According to the discussion of Internet Explorer and Sitefinder, which option should be clicked in the section titled "Search from the Address Bar"?

● READING PASSAGE:
== Segment start ==

I'd say you're not using DNS until you send a DNS query packet. it's like you're not using dns if you log into a DNS server and read the zone files by hand.
or am I wrong?
dave
Yes, it does. And when you read the page it takes you to it clearly states We can't find "www.randomdomainname.org". That doesn't fit with your previous claim "IE will take you immediately to a search engine without displaying any error message", which was the post that I called BS on.
IE does take you to a search engine - but it does display an error message. And MS doesn't do it to all windows users, as the subject line claims - they do it to IE users, a subset of windows users. Many (most?) of those users probably find it useful.
This is a browser issue that has nothing to do with Verisign/Sitefinder. Don't like how IE handles it? I don't blame you. There are other things I don't like about IE, which is why I use Opera. However, disliking MS or IE is no reason to make up fiction and try to pass it off as truth.
BTW, I'm not a clown - just a juggler. :^) I'm a grown up with a bad attitude about people who just make things up. If you are going to get upset when people point out that what you are posting is, in fact, not true, perhaps you should be a bit more honest when you post in the first place. I'm not trying to piss you off, but what you said is simply not true.
This is a browser issue that has nothing to do with Verisign/Sitefinder. Don't like how IE handles it? I don't blame you. There are other things I don't like about IE, which is why I use Opera. However, disliking MS or IE is no reason to make up fiction and try to pass it off as truth.
:^) I'm a grown up with a bad attitude about people who just make things up. If you are going to get upset when people point out that what you are posting is, in fact, not true, perhaps you should be a bit more honest when you post in the first place. I'm not trying to piss you off, but what you said is simply not true.
I never made stuff up, or tried to pass it off as truth. You need to go back, and see that I said "IIRC" before that all-important (too you) sentence. I honestly only remembered it jumping to the search page - perhaps that time I'd done a typo like "slashdotorg" or something. If you do something like that, you go straight to a search results page.
You shouldn't jump to conclusions about whether I'm trying to bash MS for fun. I don't particularly hate MS or IE. I just prefer Unix-like systems, as that's my background and I find it a nice developer environment.
I was only trying to work out what Firefox was doing, in fact, which is what this whole thing was about for me. That's all I was really interested in - I only mentioned IE's behaviour because I didn't think Firefox did that and was trying to work out why the poster thought it did.
BTW, I'm not a clown - just a juggler.
Again, I did say "IIRC". "If I recall correctly." I could only remember it going off to some search site or other - I *thought* that was fairly clear. I wasn't just making stuff up for fun or out of hatred of Redmond or whatever - that's what just I remembered, but since I couldn't check I stuck IIRC in front, so I consider that statement to be completely honest.
An aside - IE *still* goes off to another site in order to display this "error message" though. That's just as bad as rushing off to a search results page to me. It shouldn't go to *any* site, but just display an error dialog!
Tools, Internet Options, Advanced, and in the section titled "Search from the Address Bar" click on "Do not search from the address bar" and you'll get that result.
That works under Win98/IE6.0. I dunno about other OS's or other versions of IE.
...and I didn't like Sitefinder! Please, Verisign, don't bring it back!
-Rich
Wouldn't that require some sort of space-time anomaly? Those are hard to come by.

== Segment end ==

● MATERIAL PROVIDED:

== Segment start ==

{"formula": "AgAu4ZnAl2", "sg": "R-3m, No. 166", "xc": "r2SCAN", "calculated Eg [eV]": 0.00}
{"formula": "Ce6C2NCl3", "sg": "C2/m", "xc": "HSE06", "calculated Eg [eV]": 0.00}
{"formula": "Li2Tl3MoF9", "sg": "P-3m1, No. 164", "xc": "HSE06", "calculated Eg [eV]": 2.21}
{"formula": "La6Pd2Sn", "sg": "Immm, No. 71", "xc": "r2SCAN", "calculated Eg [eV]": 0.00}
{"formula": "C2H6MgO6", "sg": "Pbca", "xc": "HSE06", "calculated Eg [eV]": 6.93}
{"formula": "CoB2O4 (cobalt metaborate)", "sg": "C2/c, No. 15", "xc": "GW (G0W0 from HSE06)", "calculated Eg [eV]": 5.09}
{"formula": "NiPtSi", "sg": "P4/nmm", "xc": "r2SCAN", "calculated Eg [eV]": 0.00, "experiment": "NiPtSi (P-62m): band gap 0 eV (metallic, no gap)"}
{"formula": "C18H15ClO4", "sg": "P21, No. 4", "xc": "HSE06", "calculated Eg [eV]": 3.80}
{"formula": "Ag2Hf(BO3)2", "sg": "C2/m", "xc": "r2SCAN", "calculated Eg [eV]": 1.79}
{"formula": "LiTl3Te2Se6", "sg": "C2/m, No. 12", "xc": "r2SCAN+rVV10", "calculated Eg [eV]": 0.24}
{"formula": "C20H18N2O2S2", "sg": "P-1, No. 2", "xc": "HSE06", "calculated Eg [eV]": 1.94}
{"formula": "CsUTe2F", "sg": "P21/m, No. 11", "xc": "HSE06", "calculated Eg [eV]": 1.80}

== Segment end ==

● PROBLEM SOLUTION: The option to click is "Do not search from the address bar".